|This should tell you how good the stuff is - when I went to photograph it, this was all that was left.|
As Wild Colonial Grandfather would say, this one will put hairs on your chest. In relation to its mild modern equivalent, it is a second cousin, twice-removed, from the dodgy side of the family.
This is not a chutney that Stephanie Alexander would want to invite for high tea. This is a rough Colonial chutney and it will drink all your booze, spit on your floor, and steal your dog on the way out.

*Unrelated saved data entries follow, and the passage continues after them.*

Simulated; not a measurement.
{"formula": "Y3Ir2Ga7", "space_group": "Cmmm", "property": "optical response and colour of a metal", "method": {"name": "r²SCAN", "program": "our DFT code", "known_error": "In our tests on 21 metals, its reflectance near 633 nm missed the measured one by 4 percentage points in the median, but by 19 to 28 in copper, TiN and AuAl₂, and in an earlier test by 38 in VN."}, "notes": ["The spectrum is that of independent particles, without local fields or spin–orbit coupling. The free electrons' damping isn't calculated, but taken as 0.1 eV. The transitions between bands are smeared by 0.1 eV, and their lifetimes, which would smooth peaks and dips, are left out.", "A reflectance is a flat surface's at normal incidence, and the colour is that of its mirror reflection in daylight. They and ε are means over polarisations. The film is free-standing and has that mean ε, and the sunlight is AM1.5G. The sphere is far smaller than the wavelength, and a value for a range is a mean over photon energy.", "The lowest plasmon is taken as the first energy at which ε₁ rises through zero with an ε₂ under 2, or under 5 if that zero is sharp. The strongest peak of energy loss can lie far higher. Over 8 eV ε₁ often grazes zero, so the plasmon can be many eV wide, and another zero could have counted. Its energy hasn't been tested against measurement."], "structure": {"cell": {"a": 4.184, "b": 26.348, "c": 4.206}, "sites": [["Y", "2a", 0, 0, 0], ["Y", "4j", 0, 0.3192, 0.5], ["Ir", "4i", 0, 0.1308, 0], ["Ga", "2c", 0.5, 0, 0.5], ["Ga", "4i", 0, 0.2237, 0], ["Ga", "4i", 0, 0.4178, 0], ["Ga", "4j", 0, 0.0824, 0.5]], "relaxed_in": "r²SCAN", "starting_structure": "a calculated one from the Alexandria database"}, "values": {"unscreened_plasma_energy_of_free_electrons_eV": 4.35, "least_unscreened_plasma_energy_over_polarisations_eV": 2.14, "polarisation_of_plasmon_and_onset": "along a", "lowest_plasmon_eV": 14.61, "interband_onset_eV": null, "reflectance_percent": {"450 nm": 50, "550 nm": 59, "633 nm": 59, "650 nm": 59}, "permittivity_at_633_nm": {"ε1": -4.6, "ε2": 21}, "interband_ε2": {"0.5 eV": 45, "0.75 eV": 35, "1 eV": 30, "1.25 eV": 29, "1.5 eV": 24, "2 eV": 21, "3 eV": 8.2, "5 eV": 9.5}, "plasmonic_quality_−ε1/ε2_at_633_nm": 0.21, "colour_CIELAB": {"L*": 81, "a*": -2, "b*": 9, "C*": 9}, "sunlight_absorbed_by_an_opaque_piece_percent": 40, "daylight_through_a_10_nm_film_percent": 25, "width_of_hyperbolic_range_eV": 0.0, "absorption_of_a_small_sphere_in_water_um2_per_um3": {"400 to 700 nm": 21, "700 to 1350 nm": 5.6}, "mean_interband_ε2_from_800_to_2500_nm": 31}, "ground_state": {"method": "r²SCAN", "program": "our DFT code", "energy_above_hull_meV_per_atom": 47, "magnetic_order": "none"}, "repeats": [{"of": "a metal's optical spectrum", "report": ["Where the record gives no value, any figure that this repeat has for it isn't a value either.", "Optical spectrum by independent particles, in VASP with r²SCAN, on the structure that r²SCAN relaxed in our DFT code, without local fields or spin–orbit coupling. It takes from our DFT code what the highest bands add to ε₁. The free electrons' damping isn't calculated, but taken as 0.1 eV. VASP smears the transitions by 0.25 eV, against 0.1 in our DFT code, so more of the lowest ones' absorption can show at 0.5 eV.", "The free electrons' plasma energy is 4.21 eV (5.0 along a, 2.1 along b and 4.9 along c). The plasmon is given for light polarised along a, where the crystal conducts best. That polarisation's ε₁ first rises through zero at 3.19 eV, but with an ε₂ of 8.7 that is too damped to count as a plasmon. The lowest zero that is sharp, or has little loss, is the plasmon at 14.61 eV.", "The transitions between bands give a mean ε₂ of 58 at 0.5 eV, 31 at 1 eV, 20 at 2 eV, 8.7 at 3 eV and 9.3 at 5 eV. For light polarised along a, their ε₂ is already over 1 at 0.3 eV, the lowest energy that is looked at, so no onset is given. A clear window, in which it stays under 1 just above the plasmon, is looked for only where the plasmon lies under 5 eV.", "At 633 nm (1.96 eV) the mean ε is −5.0 + 21i, so that −ε₁/ε₂ is 0.24, and a flat surface reflects 59%, as a mean over polarisations. By axis it reflects 58% along a, 61% along b and 59% along c, a contrast of 3 points.", "It reflects 49% at 450 nm, 57% at 550 nm and 59% at 650 nm. In daylight that is a lightness L* of 80, with a* = −1 (red is positive and green negative) and b* = 8 (yellow is positive and blue negative), for a chroma of 8.", "An opaque piece absorbs 40% of sunlight (AM1.5G), and a free film 10 nm thick, with its ε averaged over directions, would pass 26% of daylight.", "A sphere of it in water, far smaller than the wavelength, has a cross-section for absorption, in μm² for each μm³, of 21 from 400 to 700 nm and 5.5 from 700 to 1350 nm, as means over photon energy. It has no strong, clear peak between 0.5 and 5 eV, but rises to 52 by 5 eV. The sphere's plasmon needs ε₁ near −3.5 and a small ε₂.", "From 800 to 2500 nm the transitions between bands give a mean ε₂ of 33. Within that range their ε₂ is 58 at 0.5 eV, 37 at 0.75 eV, 31 at 1 eV, 27 at 1.25 eV and 26 at 1.5 eV.", "From 3.82 eV to 5.32 eV, ε₁ is negative for one polarisation and positive for another, and that is the widest of several such stretches. But to count as hyperbolic it has to be larger in size than ε₂ in both, and no such range is 0.05 eV wide. Within that stretch it comes nearest at 4.08 eV, where ε is 1.3 + 9.9i along a, −1.1 + 10i along b and 2.5 + 9.4i along c.", "These values are from the mean of the spectra on several k-meshes, whose plasma energies are 4.1, 4.2 and 4.3 eV."]}], "notes_on_the_results": {"notes": ["The free electrons' plasma energy is 4.35 eV (5.2 along a, 2.1 along b and 5.1 along c). The plasmon is given for light polarised along a, where the crystal conducts best. That polarisation's ε₁ first rises through zero at 3.06 eV, but with an ε₂ of 8.1 that is too damped to count as a plasmon. The lowest zero that is sharp, or has little loss, is the plasmon at 14.61 eV.", "Up to 8 eV, the mean ε₂ of the transitions between bands has a local peak of 10 at 3.8 eV. For light polarised along a, the ε₂ of the transitions between bands is already over 1 at 0.3 eV, the lowest energy that is looked at, so no onset is given. A clear window, in which it stays under 1 just above the plasmon, is looked for only where the plasmon lies under 5 eV.", "At 633 nm, depending on the polarisation, it reflects 56% along a, 61% along b and 61% along c, a contrast of 4 points by the unrounded values.", "Between 0.5 and 5 eV, a small sphere of it in water absorbs with its most prominent peak at 2.92 eV, where its cross-section for each volume is 35 μm² per μm³ and ε is −1.9 + 8.3i for the polarisation that absorbs most. By 5 eV that cross-section has risen further, to 51. The sphere's plasmon needs ε₁ near −3.5 and a small ε₂.", "From 3.82 eV to 5.37 eV, ε₁ is negative for one polarisation and positive for another, and that is the widest of several such stretches. But to count as hyperbolic it has to be larger in size than ε₂ in both, and no such range is 0.05 eV wide. Within that stretch it comes nearest at 4.00 eV, where ε is 1.5 + 9.5i along a, −1.6 + 10i along b and 2.8 + 8.8i along c."]}, "run_times": {"this_property": ["Our DFT code, r²SCAN single point with independent-particle optics (12 atoms, 432 k-points, 176 bands, k·p interpolation between the k-points): 62 s on 16 vCPUs (AMD EPYC)."]}}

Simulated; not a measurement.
{"formula": "CuScHfS4", "space_group": "Imma", "property": "point defect", "of": {"defect": "Cu vacancy"}, "method": {"name": "HSE06 supercell at one k-point, with the atoms held where r²SCAN left them after a search in PBEsol, and corrected for its size", "program": "VASP 6.6.1, with our DFT code for the band gap and the permittivities, and pydefect 0.10.1 for the correction"}, "notes": ["A shallow level's depth isn't the hybrid's own, since the model takes its mass and permittivity from the study in r²SCAN.", "The remaining notes are on the crystal's structure and ground state.", "r²SCAN puts Cu's and Ag's filled d levels too high, so such a compound's gap is typically 0.6 to 1.1 eV too narrow, and can close."], "caution": "Some of these results are doubtful; see the notes after them.", "structure": {"cell": {"a": 7.343, "b": 7.343, "c": 10.401}, "sites": [["Cu", "4e", 0, 0.25, 0.6202], ["Sc", "4a", 0, 0, 0], ["Hf", "4c", 0.25, 0.25, 0.25], ["S", "8h", 0, 0.0076, 0.2493], ["S", "8i", 0.2442, 0.25, 0.0066]], "relaxed_in": "r²SCAN", "starting_structure": "a calculated one from the Alexandria database"}, "values": {"host_band_gap_eV": 0.9, "stable_charges": [0, -1], "transition_levels": [{"charges": "0/-1", "above_valence_band_eV": 0.01, "below_conduction_band_eV": 0.89, "kind": "shallow acceptor"}]}, "ground_state": {"method": "r²SCAN", "program": "our DFT code", "energy_above_hull_meV_per_atom": 0, "magnetic_order": "none"}, "notes_on_the_results": {"notes": ["Charges from +1 to −1 were calculated, in a supercell of 56 atoms whose images lie 10.4 Å apart. There, at one mean-value k-point, away from Γ, VASP relaxed six defect structures with PBEsol, and then, with r²SCAN, the best at each charge that the defect held. A relaxation stops, often at its first step in the second functional, once it is predicted to gain under 4 meV more in the first or 8 meV in the second, and that gain is counted. One that runs out of steps may have up to 50 meV left. The size correction (after Kumagai and Oba) uses a static permittivity of 18 to 27 by axis, from our DFT code's perturbation theory with r²SCAN. That functional gives this crystal a direct gap of only 0.18 eV, so the permittivity is a rough one, from a coarse k-mesh that avoids the points of high symmetry.", "VASP then ran HSE06 on two of the defect's structures and on the perfect cell, with the atoms held. Those are the states that were stable in r²SCAN or might become so, and the hybrid hasn't tested any other charge. The valence-band top is the perfect cell's highest level, moved by r²SCAN's step from its k-point to the true top, and the gap of 0.9 eV is HSE06's by our DFT code. These values leave out spin–orbit coupling, which hardly changes the ground state's gap.", "As the Fermi level rises through the gap, the defect's charge goes from 0 to −1. (0/−1) is shallow: no deeper state of its hole was found, and a hydrogen-like model with a calculated band mass of 0.47 free-electron masses binds it by roughly 0.014 eV. No positive state was found to be stable in the gap.", "Counting from the valence-band top, the study from r²SCAN's energies, in the same gap, has (0/−1) shallow, about 0.014 eV from the valence-band top by a hydrogen-like model.", "At a charge of −1, its 4 nearest S (at first 2.29 to 2.33 Å away) move by under 0.05 Å on average.", "In HSE06 some of the charge is in a band at a charge of 0, so that state is left out.", "These further numbers aren't settled. A state at a charge of 0 isn't counted, since some of the charge is in a band. If it is counted, then by HSE06's own states, at 0 and −1, (0/−1) lies 0.00 eV inside the valence band. The energy of so spread a hole depends on the cell. At its one k-point, the perfect crystal's highest filled level lies 0.20 eV below the valence-band top, and the hole gains up to 0.12 eV by exchange with itself."], "on_the_method": {"known_error": "This sort of defect wasn't checked systematically, but donors' levels deeper than 0.1 eV were 0.3 eV from measured ones on average, and anion vacancies' 0.5 eV."}}, "run_times": {"this_property": ["Our DFT code, r²SCAN single point (14 atoms, 3×3×3 k-mesh): 8 s on 4 vCPUs (Intel Xeon).", "Our DFT code, HSE06 single point, 2 runs (14 atoms, 4×4×4 k-mesh): 56 to 70 s each on 16 vCPUs (Intel Xeon).", "Our DFT code, HSE06 single point with band energies (14 atoms, 4×4×4 k-mesh, bands at 4 k-points): 2.4 min on 16 vCPUs (Intel Xeon).", "Our DFT code, r²SCAN single point with band energies (14 atoms, 4×4×4 k-mesh, bands at 4 k-points): 14 s on 4 vCPUs (Intel Xeon).", "Our DFT code, r²SCAN DFPT permittivity and Born charges with their ground state (14 atoms, 3×3×3 k-mesh): 2.5 min on 16 vCPUs (Intel Xeon).", "Our DFT code, r²SCAN DFPT Γ-point phonons with their ground state (14 atoms, 3×3×3 k-mesh): 11 min on 16 vCPUs (Intel Xeon).", "pydefect, finite-size charge corrections, 6 runs: 1 to 2 s each on 4 vCPUs (AMD EPYC), summing to 8 s.", "Its runs, timed or not, include those on the perfect crystal, and the semilocal search for the defect's structures."]}}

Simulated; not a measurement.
{"formula": "Y2RuRh3Si4", "space_group": "P-4m2", "property": "optical response and colour of a metal", "method": {"name": "r²SCAN", "program": "dft", "known_error": "In our tests on 21 metals, its reflectance near 633 nm missed the measured one by 4 percentage points in the median, but by 19 to 28 in copper, TiN and AuAl₂, and in an earlier test by 38 in VN."}, "notes": ["The spectrum is that of independent particles, without local fields or spin–orbit coupling. The free electrons' damping isn't calculated, but taken as 0.1 eV. The transitions between bands are smeared by 0.1 eV, and their lifetimes, which would smooth peaks and dips, are left out.", "A reflectance is a flat surface's at normal incidence, and the colour is that of its mirror reflection in daylight. They and ε are means over polarisations. The film is free-standing and has that mean ε, and the sunlight is AM1.5G. The sphere is far smaller than the wavelength, and a value for a range is a mean over photon energy.", "The lowest plasmon is taken as the first energy at which ε₁ rises through zero with an ε₂ under 2, or under 5 if that zero is sharp. The strongest peak of energy loss can lie far higher. Over 8 eV ε₁ often grazes zero, so the plasmon can be many eV wide, and another zero could have counted. Its energy hasn't been tested against measurement."], "values": {"unscreened_plasma_energy_of_free_electrons_eV": 4.1, "least_unscreened_plasma_energy_over_polarisations_eV": 3.79, "polarisation_of_plasmon_and_onset": "along c", "lowest_plasmon_eV": 17.25, "interband_onset_eV": null, "reflectance_percent": {"450 nm": 42, "550 nm": 51, "633 nm": 53, "650 nm": 53}, "permittivity_at_633_nm": {"ε1": 0.63, "ε2": 17}, "interband_ε2": {"0.5 eV": 36, "0.75 eV": 33, "1 eV": 31, "1.25 eV": 20, "1.5 eV": 17, "2 eV": 17, "3 eV": 9.7, "5 eV": 7.5}, "colour_CIELAB": {"L*": 77, "a*": -1, "b*": 9, "C*": 9}, "sunlight_absorbed_by_an_opaque_piece_percent": 44, "daylight_through_a_10_nm_film_percent": 30, "width_of_hyperbolic_range_eV": 0.0, "absorption_of_a_small_sphere_in_water_um2_per_um3": {"400 to 700 nm": 21, "700 to 1350 nm": 5.7}, "mean_interband_ε2_from_800_to_2500_nm": 27}, "structure": {"cell": {"a": 4.074, "c": 9.846}, "sites": [["Y", "2g", 0, 0.5, 0.2462], ["Ru", "1a", 0, 0, 0], ["Rh", "1b", 0.5, 0.5, 0], ["Rh", "1c", 0.5, 0.5, 0.5], ["Rh", "1d", 0, 0, 0.5], ["Si", "2g", 0, 0.5, 0.6268], ["Si", "2g", 0, 0.5, 0.878]], "relaxed_in": "r²SCAN", "starting_structure": "a guess, made by putting other elements into another crystal's structure, and relaxing or resizing it with learned potentials"}, "ground_state": {"method": "r²SCAN", "program": "dft", "energy_above_hull_meV_per_atom": 2, "magnetic_order": "none"}, "notes_on_the_results": {"notes": ["The free electrons' plasma energy is 4.10 eV (3.8 across c and 4.7 along c). The plasmon is given for light polarised along c, where the crystal conducts best. That polarisation's ε₁ first rises through zero at 2.71 eV, but with an ε₂ of 6.0 that is too damped to count as a plasmon. The lowest zero that is sharp, or has little loss, is the plasmon at 17.25 eV.", "Up to 8 eV, the mean ε₂ of the transitions between bands has local peaks of 9.6 at 4.3 eV and 8.2 at 7.1 eV. For light polarised along c, the ε₂ of the transitions between bands is already over 1 at 0.3 eV, the lowest energy that is looked at, so no onset is given. A clear window, in which it stays under 1 just above the plasmon, is looked for only where the plasmon lies under 5 eV.", "At 633 nm, by axis, ε is 3.4 + 21i across c and −4.9 + 9.6i along c. Depending on the polarisation, it reflects 52% across c and 55% along c, a contrast of 3 points.", "The absorption of a small sphere of it in water has no strong, clear peak between 0.5 and 5 eV, but rises to 49 μm² per μm³ by 5 eV. The sphere's plasmon needs ε₁ near −3.5 and a small ε₂.", "From 0.76 eV to 2.45 eV, ε₁ is negative for one polarisation and positive for another, and that is the widest of several such stretches. But to count as hyperbolic it has to be larger in size than ε₂ in both, and no such range is 0.05 eV wide. Within that stretch it comes nearest at 1.55 eV, where ε is 5.2 + 21i across c and −14 + 8.9i along c."]}, "run_times": {"this_property": ["r²SCAN single point with independent-particle optics (10 atoms, 384 k-points, 80 empty bands): 49 min on 4 vCPUs (AMD EPYC)."]}}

Though it does mellow with age, straight out of the gate it gives the impression that the world’s strongest flavours have met in your mouth to settle once and for all which is the toughest. For me, and anyone else who loves a kick in their condiments, this one is a real winner.
It livens up a bland dish like a stick of dynamite, and makes a truly mouth-watering glaze on roast meat or veg.
Of historical interest here is the authenticity of the recipe. Authenticity, in foodie terms, refers to how likely someone from the country of the dish’s origin would be to laugh in your face if you served it to them. Anyone who has been to a country Chinese restaurant and had “fried rice” consisting of mixed frozen vegetables boiled together with long grain rice would be forgiven for thinking that authentic multicultural food is a relatively new, urban phenomenon in Australia.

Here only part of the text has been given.